Objective 1, ground cover and aboveground biomass: Periodic overhead photos were taken to measure the percent ground cover. These were taken from both weed-free and weedy areas to ascertain the proportion of ground cover provided solely by the cover crop. Cover crop and weed aboveground biomass was sampled from the warm-season cultivars on 2/25/19 after a period of cold air temperatures resulted in aboveground biomass mortality. These samples were repeated in all plots on 4/23/19 prior to termination in the weedy and weed-free areas. All cover crop biomass was collected from two 0.25 m2 quadrats in each plot – one from the weedy area and one from the weed-free area.

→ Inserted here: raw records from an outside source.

O 7.357 3.315 12.866
O 4.879 4.851 12.89
O 6.539 7.439 12.867
H 3.142 8.47 12.94
O 9.061 8.952 12.929
O 5.226 9.925 12.902
O 1.845 2.404 12.978
H 3.107 7.725 13.046
O 4.618 2.11 13.059
O 10.444 2.979 13.08
O 9.01 6.112 13.14
O -0.269 10.687 13.078
O 2.536 10.754 13.076
O 0.225 7.818 13.156
Al 5.731 3.357 13.717
Al 8.159 7.651 13.68
Al 0.584 3.537 13.784
Al 8.799 2.882 13.873
Al 0.839 6.345 13.947
Al 5.471 8.479 13.978
Al 4.09 10.899 14.028
Al 10.564 9.178 14.075
Al 3.028 2.355 14.327
Al 4.12 5.601 14.304
Al 1.108 11.101 14.264
O 2.491 6.257 14.716
O 8.701 1.332 14.762
O -0.265 5.184 14.827
Al 9.351 5.719 14.927
O 7.02 8.635 14.913
O 5.628 0.447 14.97
O 4.154 3.908 15.019
O 5.077 6.902 14.978
O 4.269 9.408 15.033
O 3.199 0.697 15.112
O 9.643 7.617 15.099
O 0.486 0.775 15.163
O 6.619 2.979 15.244
O 8.954 4.01 15.166
O 0.718 9.597 15.207
O 9.481 10.252 15.226
O 1.535 3.096 15.286
Al 10.207 0.508 15.373
Al 7.086 1.16 15.596
O 7.504 5.931 15.644
Al 8.035 9.644 16.006
Al 6.548 7.314 16.196
Al 7.467 4.211 16.307
Al 4.584 0.84 16.493
Al 2.413 6.543 16.505
Al 0.728 2.01 16.6
Al -0.141 5.099 16.64
O 7.303 11.091 16.584
Al 4.079 9.168 16.741
O 10.405 1.492 16.809
Al 4.367 3.997 16.812
O 0.719 6.59 16.788
O 2.592 8.245 16.848
O 9.729 5.812 16.926
Al 0.965 9.095 16.881
Al 9.647 7.593 17.06
O 7.988 8.246 17.111
O 6.201 1.439 17.2
O 3.854 2.371 17.213
O 5.949 4.554 17.406
O 3.226 5.263 17.394
O 5.331 8.017 17.356
O 10.752 8.932 17.428
O 0.117 3.589 17.459
O 4.019 10.782 17.472
O 8.534 3.812 17.763
Al 9.59 2.451 18.01
Al 7.183 0.37 18.101
O 1.589 1.401 18.093
O 1.553 9.863 18.456
Al 9.073 5.349 18.703
O 8.537 1.195 18.75
Al 3.289 2.304 18.918
O 9.71 7.201 18.973
Al 5.079 7.676 19.096
Al 10.296 9.35 19.117
Al 1.563 -0.012 19.202
O 2.162 3.688 19.321
Al 5.902 4.642 19.261
O 5.934 10.805 19.269
O -0.607 11.058 19.294
Al 0.345 3.498 19.369
O 10.745 4.973 19.388
Al 2.928 5.334 19.399
O 4.644 6.013 19.428
O 1.672 6.656 19.422
O 3.755 8.833 19.387
O 8.699 10.135 19.352
Al 4.123 10.673 19.396
O 10.609 2.22 19.47
O 3.416 0.609 19.601
O 4.8 3.26 19.638
Al 1.947 8.462 19.642
Al 9.895 0.532 19.697
O 7.56 5.204 19.712
Al -0.193 6.674 19.818
O 6.515 8.101 19.939
Al 7.138 9.69 19.882
O 0.115 8.51 20.067
O 1.594 -0.28 21.133
O 6.736 2.092 21.331
O 0.551 3.648 21.297
O 3.04 5.144 21.307
O 3.985 10.621 21.334
O 9.34 0.643 21.417
O 5.806 4.769 21.495
O 10.774 6.31 21.544
O 2.047 8.651 21.46
O 3.409 2.291 21.564
Al 5.234 2.927 21.556
O 8.977 3.856 21.581
O 7.258 9.761 21.646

Objective 2, roots and soil N scavenging: Soil cores (0-90 cm, split into 30-cm segments) were collected just prior to planting in the fall and just prior to cover crop termination in the spring. The soil samples were analyzed for soil moisture and inorganic N content. For cores collected in the spring, root depth was recorded as the maximum visible root tip depth. We are in the process of washing roots from the spring soil samples to determine root biomass, root length, root length density, and root C and N concentrations. Due to the laborious nature of root washing, we are focusing on only two of the cereal rye varieties – Aroostook and triticale.

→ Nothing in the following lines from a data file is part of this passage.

Relaxed structures from a DFT study of the fcc Cu(111) / 6.8 F atoms per nm² / hcp Ru(0001) junction

They can include metastable forms and reference structures, such as a clean host or a free molecule. Learned potentials proposed many of the starting structures, and made any amorphous part.

The stack (Cu72F5Ru60), relaxed in r2SCAN under constraints:
137
Lattice="9.2425 0 0 -4.6212 8.0042 0 0 0 35" pbc="T T F"
Cu 5.332 0.205 6.5
Cu 2.844 0.821 6.5
Cu 0.355 1.437 6.5
Cu 7.11 2.052 6.5
Cu 4.621 2.668 6.5
Cu 2.133 3.284 6.5
Cu -0.355 3.899 6.5
Cu 6.399 4.515 6.5
Cu 3.91 5.131 6.5
Cu 1.422 5.747 6.5
Cu -1.066 6.362 6.5
Cu -3.555 6.978 6.5
Cu 3.199 7.594 6.5
Cu 1.422 0.41 8.544
Cu 8.176 1.026 8.544
Cu 5.688 1.642 8.544
Cu 3.199 2.258 8.544
Cu 0.711 2.873 8.544
Cu -1.777 3.489 8.544
Cu 4.977 4.105 8.544
Cu 2.488 4.72 8.544
Cu 0 5.336 8.544
Cu -2.488 5.952 8.544
Cu 4.266 6.568 8.544
Cu 1.777 7.183 8.544
Cu -0.711 7.799 8.544
Cu 6.753 0.602 10.55
Cu 6.048 3.06 10.545
Cu 5.317 5.51 10.543
Cu 2.837 6.151 10.544
Cu 0.353 6.779 10.547
Cu 9.237 0.004 10.596
Cu 4.249 1.242 10.581
Cu -0.696 2.442 10.626
Cu 3.521 3.691 10.593
Cu 1.05 4.287 10.628
Cu -1.426 4.902 10.573
Cu -2.133 7.409 10.562
Cu 1.757 1.847 10.666
Cu -1.062 6.359 12.532
Cu -3.519 6.916 12.521
Cu 5.343 0.25 12.59
Cu 2.853 0.751 12.64
Cu 7.105 1.991 12.596
Cu 4.669 2.749 12.554
Cu 6.382 4.473 12.589
Cu 3.871 5.176 12.605
Cu 1.363 5.773 12.57
Cu 3.179 7.536 12.595
Cu 2.087 3.372 12.736
Cu -0.415 3.86 12.688
Cu 0.308 1.38 12.761
F 2.856 2.07 14.218
Cu -2.543 5.759 14.591
Cu 0.408 7.036 14.629
Cu 6.979 0.493 14.676
Cu 4.845 1.691 14.732
Cu 6.867 3.116 14.688
Cu 4.717 4.366 14.714
Cu 2.555 5.77 14.672
Cu 4.571 6.975 14.652
F 0.523 0.898 14.844
F -0.553 5.209 14.859
F -1.691 7.59 15.221
F 0.926 3.25 15.579
Cu 8.603 0.401 16.724
Cu 1.798 1.704 16.678
Cu 6.359 1.741 16.729
Cu -0.731 3.046 16.725
Cu 6.307 4.403 16.744
Cu 4.064 5.71 16.732
Cu 1.79 7.081 16.717
Cu 4.162 0.434 16.774
Cu 4.111 3.056 16.763
Cu 1.881 4.515 16.756
Cu -0.489 5.714 16.817
Cu -3 7.017 16.775
Ru 2.513 0.396 18.858
Ru 7.147 0.388 18.894
Ru 0.219 1.719 18.878
Ru 4.827 1.716 18.901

Objective 3, weed suppression: Weed density was determined on 1/8/19 and 4/23/19 by counting all emerged weeds after identification. Weeds were counted in two 0.25 m2 areas in all plots. Weed biomass was sampled from the weedy area in each plot prior to cover crop termination as described above.

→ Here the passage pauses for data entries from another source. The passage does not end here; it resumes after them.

O -1.587 -8.464 3.545
O 1.624 -8.437 3.481
Au -0.109 -5.696 5.429
Au 3.249 -11.243 5.541
Au 1.631 -8.442 5.54
Au 0.006 -16.875 5.557
Au -1.641 -14.047 5.565
Au 1.589 -14.038 5.598
Au -3.242 -11.275 5.566
Au 0.006 -11.246 5.56
Au -1.62 -8.486 5.598
O 4.519 -14.279 7.396
O 1.661 -19.632 7.59
O 0.007 -16.881 7.598
O 3.213 -16.927 7.627
O -1.551 -14.07 7.589
O 1.574 -14.086 7.626
O 0.019 -11.248 7.59
O 3.265 -11.239 7.574
O 1.649 -8.444 7.573
Sc 3.259 -13.152 8.538
Sc -0.014 -7.49 8.543
Sc 0.013 -18.76 8.6
Sc -1.622 -15.931 8.597
Sc 1.627 -15.945 8.615
Sc 1.633 -10.313 8.609

Au in place of one Sc atom (Au10Mg9O27Sc8, charge -3, atomic moments summing to 0.7 μB), relaxed in r2SCAN:
54
Lattice="-4.872 -8.4385 0 4.872 -8.4385 0 1.624 -4.6881 8.6176" pbc="T T T"
Sc 0.007 -11.253 0.006
Au 0.018 -16.881 0.784
O 0.01 -7.513 0.943
O -1.623 -4.686 0.944
O 1.632 -10.32 1.017
O 1.615 -4.699 0.965
O 0.023 -13.129 1.053
O -1.611 -10.308 1.051
O 2.799 -7.264 1.146
O -0.016 -2.401 1.149
O -2.759 -7.225 1.171
Mg 3.241 -13.126 2.878
Mg 1.63 -10.305 2.947
Mg -0.01 -7.498 2.877
Mg 1.616 -4.683 2.898
Mg 1.621 -15.934 3.007
Mg -0.002 -13.132 2.987
Mg -1.633 -10.303 2.986
Mg 4.871 -10.306 2.992
Mg 3.247 -7.496 2.995
O 0.003 -11.243 3.44
O -0.006 -5.623 3.392
O -1.642 -14.036 3.473
O 1.629 -14.037 3.514
O -3.236 -11.267 3.48
O 3.226 -11.264 3.468
O -1.605 -8.438 3.513
O 1.595 -8.442 3.465
O -0.005 -16.872 3.613
Au -1.589 -14.074 5.536
Au 3.237 -11.253 5.517
Au -3.236 -11.214 5.54
Au 0.009 -11.246 5.503
Au 1.614 -8.446 5.513
Au -0.049 -5.652 5.466
Au 1.625 -14.057 5.576
Au -1.62 -8.438 5.573
Au 0.012 -16.868 5.656
O 1.623 -19.492 7.524
O -1.446 -14.177 7.521
O 4.681 -14.186 7.457
O 0.016 -11.252 7.516
O 3.245 -11.243 7.526
O 1.637 -8.46 7.524
O 3.229 -16.88 7.602
O 1.622 -14.094 7.605
O 0.018 -16.874 7.683
Sc -0.038 -13.124 8.579
Sc 3.296 -13.126 8.55
Sc -1.634 -10.353 8.584
Sc 4.896 -10.353 8.605
Sc 1.628 -10.318 8.598
Sc 0.027 -7.473 8.554
Sc 3.227 -7.472 8.604
Se 9.779 -8.342 5.409
P 6.858 -0.013 5.368
Se 1.381 -11.105 5.562
Se 6.872 -11.102 5.561
Zn 5.459 -4.14 6.507
Si 8.302 -12.535 6.639
Al 2.74 -6.941 6.619
Al 8.284 -6.926 6.642
Zn 11.073 -4.08 6.62
Zn 8.298 -1.373 6.62
Zn 13.796 -1.331 6.602
Si 2.753 -12.573 6.669
Se 9.687 -11.129 7.803
Se 4.11 -11.174 7.899
Se 6.812 -8.366 7.887
Se 12.34 -8.359 7.904
P 9.782 -0.087 7.931
P 4.183 -0.044 7.943
Se 4.04 -5.465 7.994
Se 9.587 -5.441 8.015
Se 6.905 -2.85 8.035
Se 12.483 -2.735 8.147
Zn 5.854 -12.304 9.079
Si 5.473 -1.456 9.124
Zn 11.079 -12.537 9.303
Zn 8.288 -9.73 9.29
Zn 13.784 -9.716 9.345
Al 5.512 -6.896 9.259
Al 11.047 -6.88 9.281
Si 11.112 -1.304 9.292
Se 9.661 -2.773 10.356
Se 15.063 -2.753 10.377
Se 7.004 -5.478 10.523
Se 12.538 -5.477 10.56

Zn in place of one P atom (Al8P7Se32Si8Zn17, charge -2, atomic moments summing to 0.5 μB), relaxed in r2SCAN:
72
Lattice="11.0603 0 0 5.5301 0 10.6145 -2.7651 -13.8186 0" pbc="T T T"
Se -1.303 -8.379 0.024
Se 4.231 -8.325 0.049
Zn 1.16 -0.002 0.006
Se 1.453 -11.068 0.238
Se 6.763 -10.995 0.222
Zn 2.931 -1.061 1.106
Si 8.254 -12.467 1.345
Al 8.314 -6.97 1.333
Al 2.749 -6.926 1.321
Zn 5.57 -4.01 1.332
Zn -0.029 -3.95 1.308
Zn 8.365 -1.29 1.305
Si 2.844 -12.512 1.355
Se 4.218 -11.084 2.526
Se 9.649 -10.995 2.529
Se 1.314 -8.356 2.624
Se 6.841 -8.372 2.623
P 1.533 -13.786 2.664
P 6.903 -13.734 2.698
Se 4.08 -5.465 2.685
Se 9.612 -5.475 2.691
Se 1.392 -2.606 2.758
Se 6.967 -2.684 2.852
Zn -0.015 -12.482 3.902
Si 11.027 -1.237 3.909
Zn 2.76 -9.81 4.02
Al 5.519 -6.905 3.968
Al 11.061 -6.877 3.984
Si 5.563 -1.261 3.993
Zn 5.491 -12.527 4.089
Zn 8.279 -9.781 4.071
Se 4.097 -2.715 5.016
Se 9.654 -2.686 5.086
P 9.594 -13.796 5.218
Se 6.981 -5.486 5.227
Se 12.536 -5.454 5.238
Se 4.24 -8.374 5.38
Se 9.767 -8.325 5.398
P 6.838 -0.028 5.389
Se 1.36 -11.134 5.516
Se 6.865 -11.102 5.587
Zn 5.5 -4.029 6.547
Zn 13.783 -1.293 6.516
Si 8.315 -12.562 6.617
Al 2.756 -6.949 6.623
Al 8.296 -6.908 6.647
Zn 11.056 -4.004 6.59
Si 2.731 -12.583 6.69
Zn 8.287 -1.349 6.7
Se 9.713 -11.134 7.76
Se 4.148 -11.248 7.875
Se 12.368 -8.36 7.905
Se 6.844 -8.342 7.915
P 4.136 -0.08 7.9
Se 4.072 -5.48 7.968
Se 9.612 -5.436 8.01
P 9.81 -0.03 7.954
Se 6.879 -2.82 8.089
Se 12.508 -2.726 8.092
Zn 11.127 -12.522 9.296
Zn 13.789 -9.866 9.3
Zn 8.332 -9.793 9.274
Al 5.522 -6.879 9.287
Al 11.072 -6.876 9.278
Si 5.481 -1.344 9.265
Si 11.126 -1.3 9.266
Zn 5.709 -12.75 9.544
Se 15.065 -2.821 10.378
Se 9.729 -2.734 10.386
P 9.647 -13.814 10.612
Se 6.968 -5.455 10.576
Se 12.539 -5.491 10.579

Zn in place of one Al atom (Al7P8Se32Si8Zn17, charge -1), relaxed in r2SCAN:
72
Lattice="11.0603 0 0 5.5301 0 10.6145 -2.7651 -13.8186 0" pbc="T T T"
P -1.456 -13.816 0.001
Se -1.229 -8.414 0.042
Se 4.224 -8.352 0.043
Se 1.361 -11.109 0.196
Se 6.901 -11.104 0.183
Si 2.767 -12.534 1.326
Si 8.292 -12.528 1.324
Zn 8.289 -6.977 1.321
Al 2.76 -6.939 1.326
Zn 5.54 -4.083 1.294
Zn 2.767 -1.298 1.326
Zn 8.296 -1.306 1.325
Zn -0.014 -4.08 1.363
Se 4.165 -11.103 2.456
Se 9.685 -11.107 2.467
Se 1.298 -8.352 2.607
Se 6.758 -8.415 2.61
Se 4.062 -5.471 2.707
Se 9.602 -5.443 2.732
P 4.221 0.001 2.653
P 9.748 0.001 2.65
Se 6.928 -2.711 2.842
Se 1.415 -2.699 2.853
Zn -0.007 -12.515 3.973
Zn 5.531 -12.512 3.976
Zn 2.765 -9.756 3.988
Zn 8.257 -9.73 3.967
Al 5.53 -6.925 3.968
Al 11.047 -6.847 3.963
Si 5.53 -1.291 3.977
Si 11.065 -1.28 3.976
Se 4.129 -2.719 5.111
Se 9.659 -2.699 5.11
Se 6.984 -5.473 5.238
Se 12.534 -5.456 5.269
P 6.844 -0.005 5.299
P 12.372 0 5.308
Se 4.213 -8.354 5.392
Se 9.777 -8.358 5.352
Se 1.359 -11.115 5.501
Se 6.897 -11.119 5.508
Si 2.763 -12.545 6.627
Si 8.296 -12.537 6.636
Al 8.304 -6.937 6.607
Zn 5.537 -4.07 6.636
Zn 11.065 -4.044 6.637
Zn 8.298 -1.301 6.635
Zn 13.828 -1.304 6.629
Al 2.749 -6.935 6.659
Se 4.158 -11.121 7.756
Se 9.698 -11.11 7.766
Se 6.84 -8.354 7.875
Se 12.341 -8.358 7.915
Se 4.072 -5.468 8.025
Se 9.579 -5.455 7.994
P 4.219 -0.006 7.96
P 9.751 0.001 7.964
Se 6.938 -2.712 8.157
Se 12.471 -2.699 8.16
Zn 5.524 -12.515 9.284
Zn 11.066 -12.514 9.288
Zn 8.285 -9.757 9.275
Zn 13.863 -9.728 9.297
Al 5.521 -6.922 9.298
Al 11.064 -6.849 9.301
Si 5.532 -1.287 9.29
Si 11.058 -1.283 9.291
Se 9.648 -2.7 10.416
Se 15.195 -2.71 10.421
Se 12.508 -5.441 10.528
Se 6.988 -5.47 10.561
P 12.374 0.001 10.613

Zn in place of one Si atom (Al8P8Se32Si7Zn17, charge -2), relaxed in r2SCAN:
72
Lattice="11.0603 0 0 5.5301 0 10.6145 -2.7651 -13.8186 0" pbc="T T T"
Se -1.315 -8.369 0.007
P 6.863 -0.001 0.001
Se 6.765 -10.957 0.124
Se 4.216 -8.348 0.055
Se 1.361 -11.138 0.174
Si 2.762 -12.557 1.323
Zn 8.295 -12.448 1.323
Al 8.297 -6.98 1.325
Al 2.757 -6.926 1.322
Zn -0.015 -4.004 1.329
Zn 5.545 -4.018 1.318
Zn 2.728 -1.287 1.284
Zn 8.337 -1.279 1.367
Se 4.164 -11.142 2.476
Se 9.824 -10.96 2.526
Se 6.852 -8.38 2.632
Se 1.306 -8.338 2.603
P 4.197 -0.003 2.648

Preliminary data from year one:
In order to determine which cereal rye cultivars offer the best combination of cover crop benefits to Kentucky producers, we evaluated the performance of two cool-season varieties (‘Aroostook’ and ‘Wheeler’), two warm-season varieties (‘Florida 401’ and ‘Wrens Abruzzi’), a variety not stated (‘VNS’), and triticale planted in mid-September and late October of 2018. Our first year of data collection revealed that the optimal variety differed depending on planting date: for early-planted cover crops, the warm-season varieties produced less biomass than the cool-season varieties and triticale (Figure 1); however, for late-planted cover crops, aboveground biomass was similar across varieties and averaged approximately 575 kg/ha (not shown). We believe that cover crop growth of the early-planted warm-season varieties was inferior to that of the early-planted cool-season varieties in year one due to warm, wet conditions in the fall followed by a polar vortex in January, which visibly damaged the early-planted warm-season varieties that had already jointed. Preliminary data suggest that Aroostook cereal rye and triticale produced between 400 and 800 kg ha-1 of root biomass in the top 30 cm (Figure 2). Roots made up ~30% of total biomass for the early planting date and ~45% of total biomass for the late planting date (Figure 3). Weed biomass within the cover crops was not affected by variety, but was greater in the later planted cover crops (340 kg/ha) compared to those planted earlier (170 kg/ha). Density of early-emerging summer annual weeds, like common ragweed and common lambsquarters, was similar across all cultivars; marestail density was also similar across treatments. Weed density, however, was highly variable. Soil nitrate scavenging was positively related to cover crop biomass, and only cool-season varieties significantly reduced springtime soil nitrate relative to the unplanted control (Figure 4). Our first-year results indicate that cereal rye cultivars differ in cover crop performance. However, additional site-years will be needed to determine if the performance of varieties is consistent across environments.
References:
Hodgkinson L, Dodd IC, Binley A, Ashton RW, White RP, Watts CW, Whalley WR (2017) Root growth in field-grown winter wheat: Some effects of soil conditions, season and genotype. Eur J Agron 91: 74-83
SARE-CTIC (2017) Cover Crop Survey. USDA, West Lafayette, IN
Thorup-Kristensen K (2009) Winter wheat roots grow twice as deep as spring roots, is this important for N uptake and N leaching losses? Plant Soil 322: 101-114
Weil R, Hirsch S (2018) Deep soil nitrogen: A resource for sustainability in the mid-Atlantic using early cover crops. SARE Report. Washington, D.C.